The 2019 Husqvarna TC 125 represents everything that is good about motocross. The look, the smell, the sound, the inner-child excitement only a two-stroke can stoke, and the comfort of knowing you’re about to have one helluva time every time you gas it up. It also refuses to hide your weaknesses.
125s are the heart and soul of MX. They require your full attention effective performance and fast lap times. But they reward such focus with unbeatable rider joy and undeniable blame when the RPM drop (it’s your fault). Miss a shift and the world knows it.
Photography Courtesy Husqvarna
125’s take a hard pass on bullshit. It’s a simple, pure, ageless displacement and if you haven’t been on one for a while, you’re missing out. One lap and you’ll remember why you fell in love with motocross. And if you’re like me, you’ll also see how lazy you’ve become.

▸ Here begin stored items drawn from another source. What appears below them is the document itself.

According to PBEsol, rock-salt lithium bromide (remark: doubtful) has a harmonic mean of the directional hole effective masses of 0.857 m_0.

At the PBE+D3(BJ) level, Cs2AgInCl6 double perovskite (Fm-3m) shows a volume per atom of 29.2 Å3/atom. Measurements on it find a volume of 28.68 Å³/atom (213 K, diffraction).

At the PBE+D3(BJ) level, 4H-gallium(II) selenide shows a C33 of 36.23 GPa and a C44 of 9.60 GPa.

At the GW (G₀W₀@PBE) level, B3 beryllium sulphide (-1.5% strain applied along the [001] axis) shows a calculated energy band gap of 4.41 eV. Experiment gives unstrained BeS (F-43m) a band gap of 5.5 eV.

According to PBE, BaAl2HfO6 (R32) has a volume per atom of 11.2 Å3/atom.

According to MACE-MPA-0 (machine-learned potential), SnSiO4 (F-43m) has a GH of 25.42 GPa, a Hill Young's modulus EH of 70.35 GPa, a C11 of 117.0 GPa, a C12 of 92.66 GPa, a C44 of 41.38 GPa and a Poisson's ratio (Hill) of 0.384.

At the PBEsol level, CO2 (P6222) shows a volume per atom of 8.1 Å3/atom. As measured, CO2 (Pa-3) has a volume of 14.82 Å³/atom (150 K, diffraction).

According to PBEsol, SrMnSb2 (I-4m2, tetragonal) (pressurized to 8 GPa) has a maximum site-projected spin moment of 3.284 μB. Experiment gives SrMnSb2 (orthorhombic Pnma) at ambient pressure an ordered moment of 4 μB (single crystal, for Mn, 80 K, single-crystal neutron diffraction).

According to rVV10, Sn3MoSe8 (P-6m2, hexagonal) has an electronic DOS in a window of about ±0.4 eV centered on the Fermi energy of 0.492 states/eV per atom.

According to PBE+D3(BJ), CdGeO2Br2 (Pmm2, orthorhombic) (pressurized to 3 GPa) has a longest Cd–X distance (X = first-shell neighbor) of 2.191 Å and a dilatation ΔV/V of -6.188 %.

According to PBE, KTaS3 (R3c) (remark: doubtful) has a harmonic mean of the directional hole effective masses of 0.811 m_0.

According to GLLB-SC, hexagonal cadmium selenide (pressurized to 2 GPa) has a calculated energy band gap of 1.55 eV. Experiment gives CdSe (P63mc) at ambient pressure a band gap of 1.7 eV (bulk).

At the PBE level, Sr2GaAl2Ge (Pmm2, orthorhombic) (+0.75% equibiaxial strain in (100)) shows an electronic DOS in a window of about ±0.2 eV centered on the Fermi energy of 0.350 states/eV per atom.

According to WC, B1 strontium sulphide (+1% strain applied along the [001] axis) has a harmonic mean of the directional hole effective masses of 0.495 m_0, an E_strain of 1.022 meV per atom and an axial stress under uniaxial loading (tensile positive) of 1.182 GPa.

At the MACE-MPA-0 (machine-learned potential) level, Ti2HfCN2 (P3m1, trigonal) shows a bulk modulus B0 of 274 GPa.

At the PW91 level, LiInTe2 (P3m1) (+2.25% biaxial strain in the (0001) plane) shows a min. optical phonon freq. at Γ (imag. as negative) of 30.31 cm^-1.

At the HSE06@PBE level, H2Mg2SiO5 (Imm2) shows a calculated energy band gap of 6.19 eV.

At the PBE+SOC level, Cs2Pb2Cl3Br3 (P-4m2, tetragonal) shows a calculated Eg (direct) of 0.582 eV. In the lab, CsPbBr1.5Cl1.5 (alloy, Pnma) shows a band gap of 2.72 eV.

At the Stillinger-Weber (force field) level, CdHg3S2Se2 (P3m1, trigonal) shows a min. optical phonon freq. at Γ (imag. as negative) of 36.00 cm^-1.

At the r2SCAN level, Rb2KNiO3 (P2_1/c, monoclinic) shows a maximum site-projected spin moment of 1.830 μB.

At the r2SCAN level, B20 RuGe (pressurized to 8 GPa) shows an a of 4.795 Å, a density of 10.47 g/cm³, an average distance from each atom to its closest neighbor of 2.436 Å, a minimum first-shell distance around Ru of 2.436 Å, a longest Ru–X distance (X = first-shell neighbor) of 2.461 Å and a dilatation ΔV/V of -3.777 %. Measurements on RuGe (P213) at ambient pressure find a = 4.847 Å (X-ray diffraction).

According to PBE, GaSc3AlN5 (R3m) has a formation energy per atom of -1.34 eV per atom.

According to HSE06@PBE, Rb3TaO8 (I-42m, tetragonal) has a calculated Eg (direct) of 5.759 eV.

At the PET-OMAD-S (machine-learned potential) level, SrAu2 (P6/mmm) (-1% biaxial strain in the (0001) plane) shows a min. optical phonon freq. at Γ (imag. as negative) of 58.48 cm^-1.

First-principles data

When ordered NiSi0.25Ge0.75 [Pm, no. 6] ((010) plane strained biaxially by +3%, remaining dimensions unchanged) is calculated with DFT (LDA), the density of states within about 0.2 eV of the Fermi energy is 0.295 states/eV per atom and the average in-plane stress (σ_xx + σ_yy)/2 (tensile > 0) is 9.835 GPa. When MoTi4HfSi4 [P4/m, no. 83] (-2.4% axial strain in the [110] direction) is calculated with DFT (r2SCAN), the mean atomic volume is 15.2 Å^3/atom. We ran HSE06+D3 on LiH3N3C3Se3Cl [R3m] (at 8 GPa) and found that its unit-cell parameter a is 8.508 Å, its lattice parameter c is 9.506 Å, its density ρ is 3.013 g/cm3, its mean distance to the closest neighbouring atom is 1.392 Å, its min. H–1NN distance is 1.019 Å and its maximum first-shell H–neighbour separation r_max is 1.019 Å. We ran DFT-PBEsol on CoFeSi [Pnma, no. 62] (remark: doubtful: the run may have ended in a false, metastable or unconverged electronic or spin state) and found that its density of states within about 0.4 eV of the Fermi energy is 1.130 states/eV per atom, its spin polarization around the Fermi energy is -28.68 % and its largest local magnetic moment (spin contribution) is 1.464 μ_B. When SbGaSeTe2 [R3m, no. 160] (at p = 2 GPa) is calculated with vdW-DF-C09, the mean atomic volume is 26.5 Å^3/atom. When C10H10AgN2S8 [P-1, no. 2] is calculated with r²SCAN+D3(BJ), the ΔE_f is -0.01 eV atom⁻¹. When Ba2AuKSb2 [P-6m2, no. 187] is calculated with r²SCAN+SOC, the density of states within about 0.4 eV of the Fermi energy is 0.487 states/eV per atom. We ran HSE12 on Cs2SnCl2At2 [I4/mmm] and found that its calculated band gap is 2.32 eV. When FeTlO3 [R-3] is calculated with DFT-PBEsol (remark: doubtful: it relaxed to a cell whose proportions differ from the given one's by over 8%), the optical reflectivity at a wavelength of 589 nm is 35.24 %, the RI at 589 nm is 2.576, the Im(ñ) at 589 nm is 1.768, the RI at 193 nm is 1.491 and the Im(ñ) at 193 nm is 1.538. When Ni2LaGe2 (I4/mmm) is measured, a = 4.186, c = 9.904 Å (ThCr2Si2-type body-centred tetragonal, 300 K, powder XRD). When Ni2LaGe2 [I4/mmm, no. 139] is calculated with DFT-PBEsol, the density ρ is 7.895 g/cm3, the mean distance to the closest neighbouring atom is 2.533 Å, the unit-cell parameter a is 4.141 Å, the lattice parameter c is 9.849 Å and the mean distance d_avg of the 16 nearest atoms from the La site is 3.216 Å. When HgK2GeSe4 [I-42m, no. 121] is calculated with MACE-MPA-0+D3(BJ) (machine-learned potential), the mean atomic volume is 27.3 Å^3/atom. We ran DFT-PBEsol on lanthanum zirconium oxide [C2/m, no. 12] (-1.5% (001) biaxial strain) (remark: doubtful) and found that its hole conductivity effective mass (directional harmonic mean) is 1.582 m0. When Li2HgGeS2Se2 [Fmm2] is calculated with GW (G₀W₀@HSE06), the calculated direct gap E_g,dir is 2.807 eV. When YbCs2BrCl3 [C2/m, no. 12] is calculated with DFT-PBEsol, the mean atomic volume is 35.6 Å^3/atom. We ran DFT (r2SCAN) on Cd3Zn2S3Se2 [Imm2, no. 44] and found that its ΔE_f is -0.82 eV atom⁻¹. When NiFeBaP2 [F222, no. 22] is calculated with DFT (r2SCAN), the compression modulus is 76 GPa. We ran vdW-DF2 on elemental bromine [I4/mmm, no. 139] and found that its density of states within about 0.2 eV of the Fermi energy is 0.559 states/eV per atom and its mean magnitude of the group velocity on the Fermi surface is 10.18 10⁵ m/s. We ran PBEsol+DMFT on 1T-vanadium(IV) selenide (at p = 1.5 GPa) and found that its largest screened d-shell local moment in the paramagnetic phase is 0.626 μ_B, its maximum equal-time d-shell moment is 1.939 μ_B and its mass enhancement factor is 1.607. When Y6In3O2 [I4/mmm] (+1.6% biaxial strain in the (001) plane) is calculated with hybrid DFT (HSE06), the calculated band gap is 0.00 eV. When Al6GaInFe8 [Fmmm, no. 69] (NSP calculation) is calculated with BEEF-vdW, the density of states within about 0.4 eV of the Fermi energy is 1.462 states/eV per atom. We ran hybrid DFT (HSE06) on InGaAsSb [Pmmn] (remark: doubtful: it includes the strain energy of another functional's geometry) and found that its ΔE_f is 0.01 eV atom⁻¹. We ran TASK on SnCdMg4S6 [P2/m, no. 10] (using the Mg4CdZnS6 cell parameters) and found that its electron effective mass is 0.38 m0. When Bi8Te3 [R-3m, no. 166] (-3% axial strain in the [0001] direction) is calculated with HSE06+D3(BJ), the calculated band gap is 0.00 eV. When Ga2In2PSb3 [P4mm, no. 99] is calculated with hybrid DFT (HSE06) (remark: doubtful: the cells may differ in a second way, such as a distortion that only some of them made, so their differences needn't come from the stated change), the density of states within about 0.2 eV of the Fermi energy is 0.420 states/eV per atom.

Updates for the 2019 Husqvarna TC 125 include most of the MX model-wide changes Husqvarna has made to all five of its full-size competition machines. We covered this in our 2019 Husqvarna Motocross Lineup First Look.
Most notable of the shared changes on the 125 are the frame rigidity updates, WP AER 48 fork and DCC shock setting tweaks, and the new muffler. Notable 2019 TC 125-specific changes include machined finishing to the upper contour of the exhaust port of the cylinder, new Mikuni carb settings, a new Pankl six-speed gearbox and integration of a Diaphragm Spring (DS) clutch.

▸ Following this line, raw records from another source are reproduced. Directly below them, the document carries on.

Simulation summary

We ran r²SCAN with a full core hole on an O atom (neighbours Ga at 1.85 Å (which has 4 O), Ga at 1.88 Å (5 O), Zn at 1.94 Å (4 O)) in amorphous InGaZnO4 (cooled at 3 K/ps) (defect-free, quenched sample 1, 1 eV broadening, energy scale calibrated to ZnO's measured peak) (remark: such values missed their lab check; a learned potential made the glass) and found that its oxygen K-edge photoabsorption onset (defined by σ reaching 0.25 Mb) is 532.79 eV, its intensity-weighted mean energy of the O K-edge absorption (528–548 eV) is 538.51 eV, its E_peak (O K-edge XAS, peak 1 of 2) is 535.2 eV and its position of the 2nd of 2 oxygen K-edge absorption peaks is 545.0 eV.

When the reaction O-AlMeCl* + H2O → O-AlCl(OH)* + CH4 (co-reactant's ligand exchange; following O-H* + AlMe2Cl → O-AlMeCl* + CH4; the grafted Al is bonded to one O and one OH of the surface) on alpha-cristobalite SiO2 (101) surface, single silanol coverage 4.9 /nm² (lateral cell area of 1.63 nm²) is calculated with r²SCAN+rVV10, the d(Al–O) at the TS (bond formed) is 1.82 angstrom, the d(H–O) at the TS (bond formed) is 1.44 angstrom, the d(H–C) at the TS (bond formed) is 1.34 angstrom, the R(O-H) in the transition-state geometry, shorter of the two bonds broken is 1.06 angstrom, the transition-state interatomic distance of the O–H bond broken in the reaction, larger of two values is 1.32 angstrom and the TS bond length of the Al–C bond that is cleaved is 2.04 angstrom.

We ran DD-PBE0 on HSE06 geometries on the V_{Hf} defect in m-hafnium oxide (charge -1, spin 1/2, about C1 symmetry, nucleus: Hf with 7 O at 1.91 to 2.73 Å, 2.73 Å from the atom with the most spin) (remark: the state is in doubt; the isotropic part lacks core polarization) and found that its ¹⁷⁷Hf isotropic hyperfine parameter a_iso is -4.05 MHz and its ¹⁷⁷Hf dipolar HFC A_dip (A∥ = A_iso + 2A_dip) is -0.19 MHz.

When SiMe3(NMe2) adsorbed on bare Si(100), with buckled dimers (p(2×2)) (coverage 0.85 per nm², intact) is calculated with RPA+rSE@PBEsol//r²SCAN+rVV10 (remark: not checked against measurements), the adsorption energy, negative when adsorption is favourable is -1.67 eV.

When an In atom (bonded to 6 O at 2.05 to 2.62 Å) in amorphous InGaZnO_x (In/Ga/Zn molar ratio 3/1/1) (quenched structure 1, no defects) is calculated with HSE06 on r²SCAN geometries (remark: such values missed their lab check, which had only other elements; a learned potential made the glass), the nuclear quadrupole interaction constant C_Q(¹¹⁵In) is 227 MHz.

When bcc Mo(211) slab with one Ti adsorbate atom per surface supercell (in-plane cell area 146 Å²) is calculated with r²SCAN + Boltzmann transport (remark: this method missed its lab check), the non-specularity 1 − p of electron scattering (0 if specular) is 0.597, the thickness-normalized surface resistivity contribution, Δρ·t per surface, thick film, current-direction average is 6.85 μΩ cm nm, the Δρ·d per surface, thick-film limit, I ∥ [1-1-1] is 6.25 μΩ cm nm, the Δρ·d per surface, thick-film limit, I ∥ [01-1] is 7.45 μΩ cm nm, the non-specular (diffuse) scattering cross section per defect is 31.2 Å² and the increase in ρt over the clean surface, normalized to 1 defect per nm² is 3.58 μΩ cm nm.

When dichlorobis(cyclopentadienyl)hafnium adsorbed on Cu2O(100) with bridging OH at an areal density of 5.6/nm², standing in for copper's native oxide (10 Pa gas pressure, 1.43 nm² cell) is calculated with transition-state theory on r²SCAN+rVV10 (remark: not checked against measurements), the log10 of the equilibrium site occupancy (fraction of sites) by the intact molecule at 250 °C, neglecting reactions is -3.1.

We ran HSE06 on the (V_{N}–P_{Si}) defect complex in β-silicon nitride in P63/m (S = 1/2 center of charge -3 and roughly Cs symmetry, on the N site coordinated by 3 Si at 1.74 Å on average) (remark: its atoms moved far from the named sites) and found that its combined contribution of all nitrogen atoms to the net spin magnetisation is 0.32 electrons, its combined contribution of all phosphorus atoms to the net spin magnetisation is 0.56 electrons and its combined contribution of all silicon atoms to the net spin magnetisation is 0.13 electrons.

When the reaction MoF6 → MoF5* + F* at a full inhibitor layer of butylphosphonic acid (bound by BuPO3H2 + OH* → PC4H10O3* + H2O; 5.4 per nm²), less one molecule per cell, on a-Al2O3 (7.2 OH/nm²) (slab cell with a surface area of 1.11 nm²) is calculated with rev-vdW-DF2//r²SCAN+rVV10 (remark: not checked against measurements; a higher saddle may lie on the way; an unconfirmed saddle; one patch of a glass that a learned potential made; the reference layer relaxed to a lower form; the slab has a lower form), the ETS relative to the separated reactants is 0.59 eV, the reaction barrier from the adsorbed state is 1.23 eV and the transition-state energy difference between the inhibited and uninhibited surfaces (inhibited − uninhibited, each at its best site) is 2.02 eV.

We ran r²SCAN on a Zn atom (bonded to 4 O; 3.08 Å from the defect) at interstitial H (charge -1; as a hydroxyl; nearest metals Zn at 2.4 Å, Zn at 2.5 Å, Zn at 2.6 Å, In at 2.8 Å and Zn at 3.1 Å) in amorphous InGaZnO_x (In/Ga/Zn molar ratio 1/1/2) (remark: such values missed their lab check; a learned potential made the glass; it may ionize in a larger cell; metals trap two of the electrons, and in HSE06 such forms are almost never as stable as charge +1) and found that its ⁶⁷Zn NMR quadrupolar coupling parameter C_Q is 14.7 MHz and its EFG asymmetry parameter η is 0.23.

When F_O in amorphous In-Ga-Zn-O (In:Ga:Zn = 3:2:1) (averaged over sites, EF = CBM, ½F2 and ½O2 references) is calculated with DD-PBE0 (remark: a learned potential made the glass; not checked against measurements; some of its traps are shallow in r2SCAN, and may ionise in a larger cell), the defect formation energy, q = -1 is 0.25 eV.

We ran transition-state theory on PBEsol on a single adatom of Al at a step of type A (square microfacet) on Ru(0001) (remark: the same calculation in r2SCAN+rVV10 missed its lab check on barriers; the prefactor is assumed, and may be tenfold off) and found that its single-path rate of adatom descent at the step via atomic exchange at 25 °C is 320 s⁻¹, its single-path rate of adatom descent at the step via atomic exchange at 100 °C is 33000 s⁻¹, its single-path rate of adatom descent at the step via atomic exchange at 250 °C is 6.8e+06 s⁻¹ and its single-path rate of adatom descent at the step via atomic exchange at 400 °C is 1.3e+08 s⁻¹.

When the reaction Si-O + H2O → Si-OH + H-O of one molecule with one Si-O bond in borosilicate glass with four B to 15 Si (modelled as Si30B8O72) (lowest found in a search over such bonds) is calculated with rev-vdW-DF2 on r²SCAN+rVV10 geometries (remark: the same calculation in r2SCAN+rVV10 missed its lab check on reaction energies; the glass is a bond-switching model), the ΔrE relative to the infinitely separated molecule and glass, negative if exoergic is -0.63 eV.

When a surface Pt atom (bonded to 9 Pt, and to Mo of the adsorbate; 0.1 Å below the adsorbate-free surface's top heavy atom) beside the adsorbed product of the step Mo(CO)6 → Mo(CO)5* + CO* on bare Pt(111) slab (adsorbed at an areal density of 0.94/nm²) is calculated with r²SCAN ΔSCF on r²SCAN+rVV10 geometries (remark: its lab check passed, but had no case like this; the program warned about the relaxation's electronic state; the product may have lower forms), the EB(Pt 4f7/2) (EF = 0, calibrated to one experimental line) is 71.27 eV, the Pt 4f7/2 chemical shift referenced to the substrate's own Pt 4f7/2 line is 0.21 eV, the Pt 4f7/2 CLS in the initial-state approximation, relative to the substrate peak is 0.03 eV and the ΔBE_final(Pt 4f7/2) vs. substrate peak is 0.18 eV.

When a surface Ni atom (bonded to 6 Al and 4 Ni, and to S of the adsorbate; 0.1 Å above the adsorbate-free surface's top heavy atom) beside intact adsorbed BuSH on bare NiAl(110) (coverage 1.08 per nm²) is calculated with RPBE ΔSCF on r²SCAN+rVV10 geometries (remark: its lab check passed, but had no case like this), the EB(Ni 2p3/2) (EF = 0, calibrated to one experimental line) is 852.78 eV and the Ni 2p3/2 chemical shift referenced to the substrate's own Ni 2p3/2 line is -0.09 eV.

All of these updates are welcome. Port timing on a 125 is huge. It is the engine’s timing, and the black magic of cylinder poring is undeniably effective. During our humbling romp around Baker’s Factory in Florida, we’re happy to report the 2019 Husqvarna TC 125 is quite capable of going fast, being comfortable, making you feel cool, being extremely fun and putting your talent shortcomings on display.
The power delivery is strong and long, not requiring upshifts halfway down the straight like some modified small-bores do. The bike isn’t chasing big torque numbers, but the bottom-end power delivery felt adequate in the challenging conditions we rode it in. Granted, the torque of a 125 is greatly determined by how well you implement gear position and clutch control. You’re not going to be able to ride a gear high through a corner on a 125, no matter what. So, where you shift, not if you have to, is really the deciding factor on a 125’s power output. It’s about character, not overall numbers here.
In this regard, the 2019 Husqvarna TC 125 is a performer. It exudes high-quality fit and finish while being abused on its way to finding a flow. Even so, we can’t pull a fast one on anyone here and say we rode the bike to it’s potential in Florida. We did not.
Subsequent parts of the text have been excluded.